> _The problem_
Would you return every entry, exactly as it is written?

Stored data entries
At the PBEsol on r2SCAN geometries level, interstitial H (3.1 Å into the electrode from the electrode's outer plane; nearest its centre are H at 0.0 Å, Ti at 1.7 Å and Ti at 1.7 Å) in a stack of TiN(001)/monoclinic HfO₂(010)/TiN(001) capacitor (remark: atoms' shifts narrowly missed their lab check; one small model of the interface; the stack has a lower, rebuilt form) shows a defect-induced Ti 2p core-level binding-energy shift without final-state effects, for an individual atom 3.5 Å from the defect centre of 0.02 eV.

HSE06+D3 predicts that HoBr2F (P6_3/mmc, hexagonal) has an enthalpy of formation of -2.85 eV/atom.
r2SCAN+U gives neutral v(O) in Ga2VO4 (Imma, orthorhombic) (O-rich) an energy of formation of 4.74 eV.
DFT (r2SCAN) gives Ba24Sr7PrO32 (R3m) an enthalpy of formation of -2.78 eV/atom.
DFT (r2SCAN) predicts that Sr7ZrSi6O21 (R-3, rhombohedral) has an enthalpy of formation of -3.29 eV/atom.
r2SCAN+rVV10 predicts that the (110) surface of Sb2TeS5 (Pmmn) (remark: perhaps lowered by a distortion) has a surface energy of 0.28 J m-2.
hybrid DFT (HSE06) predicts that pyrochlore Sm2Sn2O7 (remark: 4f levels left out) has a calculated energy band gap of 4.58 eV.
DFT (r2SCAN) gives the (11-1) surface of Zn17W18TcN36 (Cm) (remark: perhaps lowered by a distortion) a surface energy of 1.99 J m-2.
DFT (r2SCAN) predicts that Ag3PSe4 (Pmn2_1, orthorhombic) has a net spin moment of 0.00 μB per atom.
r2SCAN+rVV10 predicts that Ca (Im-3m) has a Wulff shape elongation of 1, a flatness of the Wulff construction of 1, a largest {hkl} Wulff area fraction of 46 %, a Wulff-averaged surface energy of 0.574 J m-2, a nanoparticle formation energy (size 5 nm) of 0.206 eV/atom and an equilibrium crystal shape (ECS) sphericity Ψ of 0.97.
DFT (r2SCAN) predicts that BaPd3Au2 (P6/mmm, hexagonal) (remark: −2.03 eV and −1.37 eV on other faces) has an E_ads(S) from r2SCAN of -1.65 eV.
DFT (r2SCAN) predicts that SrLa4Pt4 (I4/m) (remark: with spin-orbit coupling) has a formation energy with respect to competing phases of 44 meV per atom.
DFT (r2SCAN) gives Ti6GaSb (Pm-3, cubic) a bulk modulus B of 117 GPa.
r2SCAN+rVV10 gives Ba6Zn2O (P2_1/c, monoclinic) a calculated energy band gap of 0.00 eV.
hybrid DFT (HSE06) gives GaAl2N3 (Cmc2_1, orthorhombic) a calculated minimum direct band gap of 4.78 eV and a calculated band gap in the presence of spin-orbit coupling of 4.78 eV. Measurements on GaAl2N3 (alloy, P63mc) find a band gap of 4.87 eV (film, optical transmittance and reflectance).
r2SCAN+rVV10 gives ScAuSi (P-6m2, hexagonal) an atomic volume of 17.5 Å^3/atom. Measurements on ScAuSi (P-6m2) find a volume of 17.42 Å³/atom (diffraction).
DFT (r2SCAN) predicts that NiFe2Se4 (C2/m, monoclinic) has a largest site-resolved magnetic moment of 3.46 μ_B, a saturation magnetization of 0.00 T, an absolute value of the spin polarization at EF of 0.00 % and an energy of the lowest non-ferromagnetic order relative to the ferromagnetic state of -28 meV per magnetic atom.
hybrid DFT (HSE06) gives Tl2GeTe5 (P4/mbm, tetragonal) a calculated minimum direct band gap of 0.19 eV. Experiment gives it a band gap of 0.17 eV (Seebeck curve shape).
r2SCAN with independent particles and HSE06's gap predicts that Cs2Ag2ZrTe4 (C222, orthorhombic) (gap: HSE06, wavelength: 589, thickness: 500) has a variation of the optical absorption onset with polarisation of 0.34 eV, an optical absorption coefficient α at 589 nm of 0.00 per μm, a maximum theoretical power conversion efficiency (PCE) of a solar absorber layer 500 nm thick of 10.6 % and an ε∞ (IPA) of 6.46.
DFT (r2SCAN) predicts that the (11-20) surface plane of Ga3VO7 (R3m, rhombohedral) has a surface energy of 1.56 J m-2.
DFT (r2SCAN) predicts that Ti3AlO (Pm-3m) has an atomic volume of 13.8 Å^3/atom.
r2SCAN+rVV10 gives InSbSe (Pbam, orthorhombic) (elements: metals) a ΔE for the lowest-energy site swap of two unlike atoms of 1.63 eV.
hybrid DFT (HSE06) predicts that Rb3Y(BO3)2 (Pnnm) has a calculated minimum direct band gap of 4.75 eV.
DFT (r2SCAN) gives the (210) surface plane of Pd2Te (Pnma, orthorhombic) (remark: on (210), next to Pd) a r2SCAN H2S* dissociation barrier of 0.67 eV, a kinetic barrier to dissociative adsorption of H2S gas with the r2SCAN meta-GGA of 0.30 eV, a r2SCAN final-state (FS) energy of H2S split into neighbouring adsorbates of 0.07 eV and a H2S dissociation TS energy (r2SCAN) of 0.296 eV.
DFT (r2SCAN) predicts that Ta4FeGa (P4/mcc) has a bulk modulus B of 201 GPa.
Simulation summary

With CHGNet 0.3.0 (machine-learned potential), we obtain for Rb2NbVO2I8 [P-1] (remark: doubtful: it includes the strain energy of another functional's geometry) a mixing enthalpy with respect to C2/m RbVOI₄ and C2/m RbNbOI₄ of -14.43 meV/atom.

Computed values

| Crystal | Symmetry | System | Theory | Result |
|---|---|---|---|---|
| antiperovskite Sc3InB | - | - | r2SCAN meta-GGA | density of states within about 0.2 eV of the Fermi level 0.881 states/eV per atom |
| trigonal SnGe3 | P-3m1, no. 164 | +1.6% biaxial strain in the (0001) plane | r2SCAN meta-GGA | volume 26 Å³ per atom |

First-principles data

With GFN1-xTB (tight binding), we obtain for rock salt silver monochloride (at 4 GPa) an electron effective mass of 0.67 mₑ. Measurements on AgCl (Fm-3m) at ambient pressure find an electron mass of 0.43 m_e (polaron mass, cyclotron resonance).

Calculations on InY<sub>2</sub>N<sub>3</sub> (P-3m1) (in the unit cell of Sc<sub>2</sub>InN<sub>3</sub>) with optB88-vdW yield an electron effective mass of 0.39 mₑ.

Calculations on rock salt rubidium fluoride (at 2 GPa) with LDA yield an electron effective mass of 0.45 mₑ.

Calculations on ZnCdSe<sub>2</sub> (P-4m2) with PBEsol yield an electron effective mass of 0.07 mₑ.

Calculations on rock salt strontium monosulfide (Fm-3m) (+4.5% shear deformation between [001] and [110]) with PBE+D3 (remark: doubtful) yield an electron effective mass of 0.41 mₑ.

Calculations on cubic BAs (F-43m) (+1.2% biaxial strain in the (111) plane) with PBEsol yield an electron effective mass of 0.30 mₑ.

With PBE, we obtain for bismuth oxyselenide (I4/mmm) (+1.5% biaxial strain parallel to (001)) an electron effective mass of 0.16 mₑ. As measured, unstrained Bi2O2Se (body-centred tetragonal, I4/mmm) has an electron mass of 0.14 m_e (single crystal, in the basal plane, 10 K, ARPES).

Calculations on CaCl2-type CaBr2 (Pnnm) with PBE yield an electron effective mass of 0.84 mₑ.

> _Written response_
At the PBEsol on r2SCAN geometries level, interstitial H (3.1 Å into the electrode from the electrode's outer plane; nearest its centre are H at 0.0 Å, Ti at 1.7 Å and Ti at 1.7 Å) in a stack of TiN(001)/monoclinic HfO₂(010)/TiN(001) capacitor (remark: atoms' shifts narrowly missed their lab check; one small model of the interface; the stack has a lower, rebuilt form) shows a defect-induced Ti 2p core-level binding-energy shift without final-state effects, for an individual atom 3.5 Å from the defect centre of 0.02 eV.

HSE06+D3 predicts that HoBr2F (P6_3/mmc, hexagonal) has an enthalpy of formation of -2.85 eV/atom.
r2SCAN+U gives neutral v(O) in Ga2VO4 (Imma, orthorhombic) (O-rich) an energy of formation of 4.74 eV.
DFT (r2SCAN) gives Ba24Sr7PrO32 (R3m) an enthalpy of formation of -2.78 eV/atom.
DFT (r2SCAN) predicts that Sr7ZrSi6O21 (R-3, rhombohedral) has an enthalpy of formation of -3.29 eV/atom.
r2SCAN+rVV10 predicts that the (110) surface of Sb2TeS5 (Pmmn) (remark: perhaps lowered by a distortion) has a surface energy of 0.28 J m-2.
hybrid DFT (HSE06) predicts that pyrochlore Sm2Sn2O7 (remark: 4f levels left out) has a calculated energy band gap of 4.58 eV.
DFT (r2SCAN) gives the (11-1) surface of Zn17W18TcN36 (Cm) (remark: perhaps lowered by a distortion) a surface energy of 1.99 J m-2.
DFT (r2SCAN) predicts that Ag3PSe4 (Pmn2_1, orthorhombic) has a net spin moment of 0.00 μB per atom.
r2SCAN+rVV10 predicts that Ca (Im-3m) has a Wulff shape elongation of 1, a flatness of the Wulff construction of 1, a largest {hkl} Wulff area fraction of 46 %, a Wulff-averaged surface energy of 0.574 J m-2, a nanoparticle formation energy (size 5 nm) of 0.206 eV/atom and an equilibrium crystal shape (ECS) sphericity Ψ of 0.97.
DFT (r2SCAN) predicts that BaPd3Au2 (P6/mmm, hexagonal) (remark: −2.03 eV and −1.37 eV on other faces) has an E_ads(S) from r2SCAN of -1.65 eV.
DFT (r2SCAN) predicts that SrLa4Pt4 (I4/m) (remark: with spin-orbit coupling) has a formation energy with respect to competing phases of 44 meV per atom.
DFT (r2SCAN) gives Ti6GaSb (Pm-3, cubic) a bulk modulus B of 117 GPa.
r2SCAN+rVV10 gives Ba6Zn2O (P2_1/c, monoclinic) a calculated energy band gap of 0.00 eV.
hybrid DFT (HSE06) gives GaAl2N3 (Cmc2_1, orthorhombic) a calculated minimum direct band gap of 4.78 eV and a calculated band gap in the presence of spin-orbit coupling of 4.78 eV. Measurements on GaAl2N3 (alloy, P63mc) find a band gap of 4.87 eV (film, optical transmittance and reflectance).
r2SCAN+rVV10 gives ScAuSi (P-6m2, hexagonal) an atomic volume of 17.5 Å^3/atom. Measurements on ScAuSi (P-6m2) find a volume of 17.42 Å³/atom (diffraction).
DFT (r2SCAN) predicts that NiFe2Se4 (C2/m, monoclinic) has a largest site-resolved magnetic moment of 3.46 μ_B, a saturation magnetization of 0.00 T, an absolute value of the spin polarization at EF of 0.00 % and an energy of the lowest non-ferromagnetic order relative to the ferromagnetic state of -28 meV per magnetic atom.
hybrid DFT (HSE06) gives Tl2GeTe5 (P4/mbm, tetragonal) a calculated minimum direct band gap of 0.19 eV. Experiment gives it a band gap of 0.17 eV (Seebeck curve shape).
r2SCAN with independent particles and HSE06's gap predicts that Cs2Ag2ZrTe4 (C222, orthorhombic) (gap: HSE06, wavelength: 589, thickness: 500) has a variation of the optical absorption onset with polarisation of 0.34 eV, an optical absorption coefficient α at 589 nm of 0.00 per μm, a maximum theoretical power conversion efficiency (PCE) of a solar absorber layer 500 nm thick of 10.6 % and an ε∞ (IPA) of 6.46.
DFT (r2SCAN) predicts that the (11-20) surface plane of Ga3VO7 (R3m, rhombohedral) has a surface energy of 1.56 J m-2.
DFT (r2SCAN) predicts that Ti3AlO (Pm-3m) has an atomic volume of 13.8 Å^3/atom.
r2SCAN+rVV10 gives InSbSe (Pbam, orthorhombic) (elements: metals) a ΔE for the lowest-energy site swap of two unlike atoms of 1.63 eV.
hybrid DFT (HSE06) predicts that Rb3Y(BO3)2 (Pnnm) has a calculated minimum direct band gap of 4.75 eV.
DFT (r2SCAN) gives the (210) surface plane of Pd2Te (Pnma, orthorhombic) (remark: on (210), next to Pd) a r2SCAN H2S* dissociation barrier of 0.67 eV, a kinetic barrier to dissociative adsorption of H2S gas with the r2SCAN meta-GGA of 0.30 eV, a r2SCAN final-state (FS) energy of H2S split into neighbouring adsorbates of 0.07 eV and a H2S dissociation TS energy (r2SCAN) of 0.296 eV.
DFT (r2SCAN) predicts that Ta4FeGa (P4/mcc) has a bulk modulus B of 201 GPa.
Simulation summary

With CHGNet 0.3.0 (machine-learned potential), we obtain for Rb2NbVO2I8 [P-1] (remark: doubtful: it includes the strain energy of another functional's geometry) a mixing enthalpy with respect to C2/m RbVOI₄ and C2/m RbNbOI₄ of -14.43 meV/atom.

Computed values

| Crystal | Symmetry | System | Theory | Result |
|---|---|---|---|---|
| antiperovskite Sc3InB | - | - | r2SCAN meta-GGA | density of states within about 0.2 eV of the Fermi level 0.881 states/eV per atom |
| trigonal SnGe3 | P-3m1, no. 164 | +1.6% biaxial strain in the (0001) plane | r2SCAN meta-GGA | volume 26 Å³ per atom |

First-principles data

With GFN1-xTB (tight binding), we obtain for rock salt silver monochloride (at 4 GPa) an electron effective mass of 0.67 mₑ. Measurements on AgCl (Fm-3m) at ambient pressure find an electron mass of 0.43 m_e (polaron mass, cyclotron resonance).

Calculations on InY<sub>2</sub>N<sub>3</sub> (P-3m1) (in the unit cell of Sc<sub>2</sub>InN<sub>3</sub>) with optB88-vdW yield an electron effective mass of 0.39 mₑ.

Calculations on rock salt rubidium fluoride (at 2 GPa) with LDA yield an electron effective mass of 0.45 mₑ.

Calculations on ZnCdSe<sub>2</sub> (P-4m2) with PBEsol yield an electron effective mass of 0.07 mₑ.

Calculations on rock salt strontium monosulfide (Fm-3m) (+4.5% shear deformation between [001] and [110]) with PBE+D3 (remark: doubtful) yield an electron effective mass of 0.41 mₑ.

Calculations on cubic BAs (F-43m) (+1.2% biaxial strain in the (111) plane) with PBEsol yield an electron effective mass of 0.30 mₑ.

With PBE, we obtain for bismuth oxyselenide (I4/mmm) (+1.5% biaxial strain parallel to (001)) an electron effective mass of 0.16 mₑ. As measured, unstrained Bi2O2Se (body-centred tetragonal, I4/mmm) has an electron mass of 0.14 m_e (single crystal, in the basal plane, 10 K, ARPES).

Calculations on CaCl2-type CaBr2 (Pnnm) with PBE yield an electron effective mass of 0.84 mₑ.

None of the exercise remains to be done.